List all the R packages that the OpenTelemetry guide below mentions by name.

* [Provided passage]:
[Start of Attachment]
Getting Started — Getting Started • otel

This page is about instrumenting you R package or project for OpenTelemetry. If you want to start collecting OpenTelemetry data for instrumented packages, see Collecting Telemetry Data in the otelsdk package.

About OpenTelemetry

OpenTelemetry is an observability framework. OpenTelemetry is a collection of tools, APIs, and SDKs used to instrument, generate, collect, and export telemetry data such as metrics, logs, and traces, for analysis in order to understand your software’s performance and behavior.

For an introduction to OpenTelemetry, see the OpenTelemetry website docs.

The otel and otelsdk R packages

Use the otel package as a dependency if you want to instrument your R package or project for OpenTelemetry.

Use the otelsdk package to produce OpenTelemetry output from an R package or project that was instrumented with the otel package.

Complete Example

To instrument your package with otel, you need to do a couple of steps. In this section we show how to instrument the callr package.

Add the otel package as a dependency

The first step is to add the otel package as a dependency. otel is a very lightweight package, so may want to add it as a hard dependency. This has the advantage that you don't need to check if otel is installed every time you call an otel function. Add otel to the Imports section in DESCRIPTION:

Imports:
    otel

Alternatively, you may add otel as a soft dependency. Add otel to the Suggests section in DESCRIPTION:

Suggests:
    otel

If you add otel in Suggests, then it makes sense to create a helper function that checks if otel is installed and also that tracing is enabled for the caller. You can put this function in any R file, e.g. R/utils.R is a nice place for it:

is_otel_tracing <- function() {
  requireNamespace("otel", quietly = TRUE) && otel::is_tracing_enabled()
}

Choose a tracer name

Every package should have its own tracer with a name that is unique for the package. See default_tracer_name() for tips on choosing a good tracer name. Set the otel_tracer_name variable to the tracer name. No need to export this symbol. In callr, we'll add

otel_tracer_name <- "org.r-lib.callr"

to the R/callr-package.R file.

Create spans for selected functions

Select the functions you want to add tracing to. It is overkill to add tracing to small functions that are called lots of times. It makes sense to add spans to the main functions of the package.
[End of Attachment]
* [Exercise data]:
[Start of Attachment]
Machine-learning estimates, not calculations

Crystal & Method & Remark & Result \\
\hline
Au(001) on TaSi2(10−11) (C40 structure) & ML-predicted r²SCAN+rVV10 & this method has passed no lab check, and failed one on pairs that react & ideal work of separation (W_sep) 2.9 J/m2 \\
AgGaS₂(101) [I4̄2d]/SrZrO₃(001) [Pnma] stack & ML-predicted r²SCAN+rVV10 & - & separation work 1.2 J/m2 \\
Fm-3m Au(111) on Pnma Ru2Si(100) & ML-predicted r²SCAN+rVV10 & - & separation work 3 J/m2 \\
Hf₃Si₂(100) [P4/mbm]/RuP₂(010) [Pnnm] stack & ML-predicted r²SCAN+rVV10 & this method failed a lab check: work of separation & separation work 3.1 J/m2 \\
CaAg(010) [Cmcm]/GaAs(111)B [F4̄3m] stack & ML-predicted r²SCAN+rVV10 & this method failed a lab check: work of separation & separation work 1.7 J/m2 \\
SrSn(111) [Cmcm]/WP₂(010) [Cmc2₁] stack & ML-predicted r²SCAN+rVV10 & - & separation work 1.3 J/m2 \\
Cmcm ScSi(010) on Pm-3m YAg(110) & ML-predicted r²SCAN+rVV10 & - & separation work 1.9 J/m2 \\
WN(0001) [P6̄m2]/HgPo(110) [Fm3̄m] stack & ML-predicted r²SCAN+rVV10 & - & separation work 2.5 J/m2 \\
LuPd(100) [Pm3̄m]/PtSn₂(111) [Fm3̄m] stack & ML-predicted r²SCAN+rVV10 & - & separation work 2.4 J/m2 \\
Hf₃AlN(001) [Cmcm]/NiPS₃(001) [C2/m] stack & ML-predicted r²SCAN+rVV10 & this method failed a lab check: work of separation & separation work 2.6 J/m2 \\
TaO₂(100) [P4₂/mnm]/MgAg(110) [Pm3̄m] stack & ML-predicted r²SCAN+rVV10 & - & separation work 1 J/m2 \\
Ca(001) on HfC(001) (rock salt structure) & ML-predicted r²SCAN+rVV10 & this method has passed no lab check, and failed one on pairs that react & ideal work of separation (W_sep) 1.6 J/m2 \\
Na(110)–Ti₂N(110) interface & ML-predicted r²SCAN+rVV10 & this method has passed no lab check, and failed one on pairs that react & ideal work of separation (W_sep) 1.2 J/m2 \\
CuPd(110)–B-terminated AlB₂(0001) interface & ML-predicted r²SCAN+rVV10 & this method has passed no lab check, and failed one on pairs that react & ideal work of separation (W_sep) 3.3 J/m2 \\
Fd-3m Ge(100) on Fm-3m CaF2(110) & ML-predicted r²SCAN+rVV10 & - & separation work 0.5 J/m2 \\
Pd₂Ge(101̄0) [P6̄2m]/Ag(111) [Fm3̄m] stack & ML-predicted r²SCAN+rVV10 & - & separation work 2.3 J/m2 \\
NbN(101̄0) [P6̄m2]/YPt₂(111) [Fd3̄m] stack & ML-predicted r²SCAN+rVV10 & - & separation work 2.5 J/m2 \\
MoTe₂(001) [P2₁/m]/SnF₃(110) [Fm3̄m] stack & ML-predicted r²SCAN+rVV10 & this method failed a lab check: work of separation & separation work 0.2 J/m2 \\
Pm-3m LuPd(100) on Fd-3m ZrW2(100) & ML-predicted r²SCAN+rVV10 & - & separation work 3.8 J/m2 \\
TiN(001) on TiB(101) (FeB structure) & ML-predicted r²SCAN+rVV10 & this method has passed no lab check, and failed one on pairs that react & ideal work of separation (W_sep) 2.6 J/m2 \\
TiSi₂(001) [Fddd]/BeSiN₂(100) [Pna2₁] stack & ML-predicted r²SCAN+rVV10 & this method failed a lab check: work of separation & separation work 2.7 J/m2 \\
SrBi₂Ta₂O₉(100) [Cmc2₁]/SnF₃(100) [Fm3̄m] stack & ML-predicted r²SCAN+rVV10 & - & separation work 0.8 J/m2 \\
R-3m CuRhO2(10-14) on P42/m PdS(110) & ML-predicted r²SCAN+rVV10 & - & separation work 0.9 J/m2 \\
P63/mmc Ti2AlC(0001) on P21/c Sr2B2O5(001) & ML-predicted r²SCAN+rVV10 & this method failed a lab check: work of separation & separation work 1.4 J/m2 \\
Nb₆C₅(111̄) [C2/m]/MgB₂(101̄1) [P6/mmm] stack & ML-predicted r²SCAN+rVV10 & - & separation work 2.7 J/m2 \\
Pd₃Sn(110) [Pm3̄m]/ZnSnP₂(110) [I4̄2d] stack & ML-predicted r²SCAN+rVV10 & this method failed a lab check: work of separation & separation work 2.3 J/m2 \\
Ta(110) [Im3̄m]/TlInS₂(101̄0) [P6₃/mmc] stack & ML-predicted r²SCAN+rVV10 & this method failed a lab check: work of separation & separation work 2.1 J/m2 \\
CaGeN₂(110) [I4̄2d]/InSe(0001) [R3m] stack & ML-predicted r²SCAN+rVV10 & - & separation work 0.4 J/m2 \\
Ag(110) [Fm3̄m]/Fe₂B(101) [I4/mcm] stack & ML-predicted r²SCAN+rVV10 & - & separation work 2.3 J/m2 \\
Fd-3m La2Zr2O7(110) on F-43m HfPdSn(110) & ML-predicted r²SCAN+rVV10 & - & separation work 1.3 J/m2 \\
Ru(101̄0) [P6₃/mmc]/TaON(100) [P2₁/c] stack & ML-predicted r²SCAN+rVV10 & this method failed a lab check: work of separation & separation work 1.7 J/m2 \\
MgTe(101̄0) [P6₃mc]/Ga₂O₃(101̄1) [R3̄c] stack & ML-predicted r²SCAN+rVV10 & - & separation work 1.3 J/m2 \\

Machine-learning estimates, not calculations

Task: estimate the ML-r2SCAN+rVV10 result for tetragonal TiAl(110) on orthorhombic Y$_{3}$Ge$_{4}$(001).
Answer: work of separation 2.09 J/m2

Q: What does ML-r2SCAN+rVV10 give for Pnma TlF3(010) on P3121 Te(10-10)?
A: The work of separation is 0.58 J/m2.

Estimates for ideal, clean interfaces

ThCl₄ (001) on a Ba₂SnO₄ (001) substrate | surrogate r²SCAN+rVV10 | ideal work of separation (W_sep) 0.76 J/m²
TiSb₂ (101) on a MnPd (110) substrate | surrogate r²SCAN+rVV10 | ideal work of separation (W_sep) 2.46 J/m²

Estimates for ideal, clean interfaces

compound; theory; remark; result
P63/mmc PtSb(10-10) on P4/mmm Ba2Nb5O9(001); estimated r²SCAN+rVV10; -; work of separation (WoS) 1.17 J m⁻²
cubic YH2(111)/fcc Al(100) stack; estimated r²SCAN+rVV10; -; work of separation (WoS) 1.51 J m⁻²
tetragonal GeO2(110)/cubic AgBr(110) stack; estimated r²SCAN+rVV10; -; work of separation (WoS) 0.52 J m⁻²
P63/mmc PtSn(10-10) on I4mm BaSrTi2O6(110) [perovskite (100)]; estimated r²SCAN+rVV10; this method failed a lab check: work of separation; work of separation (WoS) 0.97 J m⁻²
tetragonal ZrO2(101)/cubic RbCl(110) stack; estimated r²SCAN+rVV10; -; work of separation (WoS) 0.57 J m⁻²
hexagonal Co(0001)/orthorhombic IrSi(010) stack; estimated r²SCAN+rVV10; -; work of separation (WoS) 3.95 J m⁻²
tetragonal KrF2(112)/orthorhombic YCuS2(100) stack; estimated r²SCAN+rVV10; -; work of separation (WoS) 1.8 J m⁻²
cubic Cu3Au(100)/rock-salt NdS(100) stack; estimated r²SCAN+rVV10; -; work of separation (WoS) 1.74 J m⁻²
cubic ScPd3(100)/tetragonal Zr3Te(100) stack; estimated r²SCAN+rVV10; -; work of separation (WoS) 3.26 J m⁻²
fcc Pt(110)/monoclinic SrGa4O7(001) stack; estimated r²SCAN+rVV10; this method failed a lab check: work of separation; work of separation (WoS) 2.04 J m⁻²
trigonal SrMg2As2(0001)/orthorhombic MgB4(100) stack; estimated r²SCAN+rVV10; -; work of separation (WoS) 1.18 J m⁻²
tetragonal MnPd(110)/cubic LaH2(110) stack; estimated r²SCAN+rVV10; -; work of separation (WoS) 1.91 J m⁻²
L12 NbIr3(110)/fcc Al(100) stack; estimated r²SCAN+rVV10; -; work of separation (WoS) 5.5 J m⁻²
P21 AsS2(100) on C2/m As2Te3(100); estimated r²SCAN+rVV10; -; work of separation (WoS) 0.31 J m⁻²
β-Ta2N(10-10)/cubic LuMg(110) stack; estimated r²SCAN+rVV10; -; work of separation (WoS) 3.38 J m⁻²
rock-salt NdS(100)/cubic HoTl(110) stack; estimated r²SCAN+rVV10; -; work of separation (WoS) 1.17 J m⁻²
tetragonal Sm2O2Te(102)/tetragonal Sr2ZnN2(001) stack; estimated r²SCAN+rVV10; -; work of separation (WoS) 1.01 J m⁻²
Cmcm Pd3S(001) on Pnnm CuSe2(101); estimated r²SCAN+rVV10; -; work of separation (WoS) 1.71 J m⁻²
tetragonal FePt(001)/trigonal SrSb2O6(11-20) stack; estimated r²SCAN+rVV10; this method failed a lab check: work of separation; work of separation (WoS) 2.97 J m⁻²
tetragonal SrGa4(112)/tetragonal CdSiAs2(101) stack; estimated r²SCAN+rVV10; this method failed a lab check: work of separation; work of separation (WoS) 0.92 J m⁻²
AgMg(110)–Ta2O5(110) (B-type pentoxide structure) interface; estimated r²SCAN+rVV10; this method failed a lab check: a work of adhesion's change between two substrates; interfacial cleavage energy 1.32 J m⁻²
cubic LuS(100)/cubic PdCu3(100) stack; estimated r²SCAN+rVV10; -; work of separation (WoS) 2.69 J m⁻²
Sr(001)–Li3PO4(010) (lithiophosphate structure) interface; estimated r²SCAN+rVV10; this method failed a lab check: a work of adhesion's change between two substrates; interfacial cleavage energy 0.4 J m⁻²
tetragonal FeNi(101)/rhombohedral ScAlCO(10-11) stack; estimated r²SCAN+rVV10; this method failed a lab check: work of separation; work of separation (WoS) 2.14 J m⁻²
[End of Attachment]
* [Exercise solution]: otel, otelsdk, and callr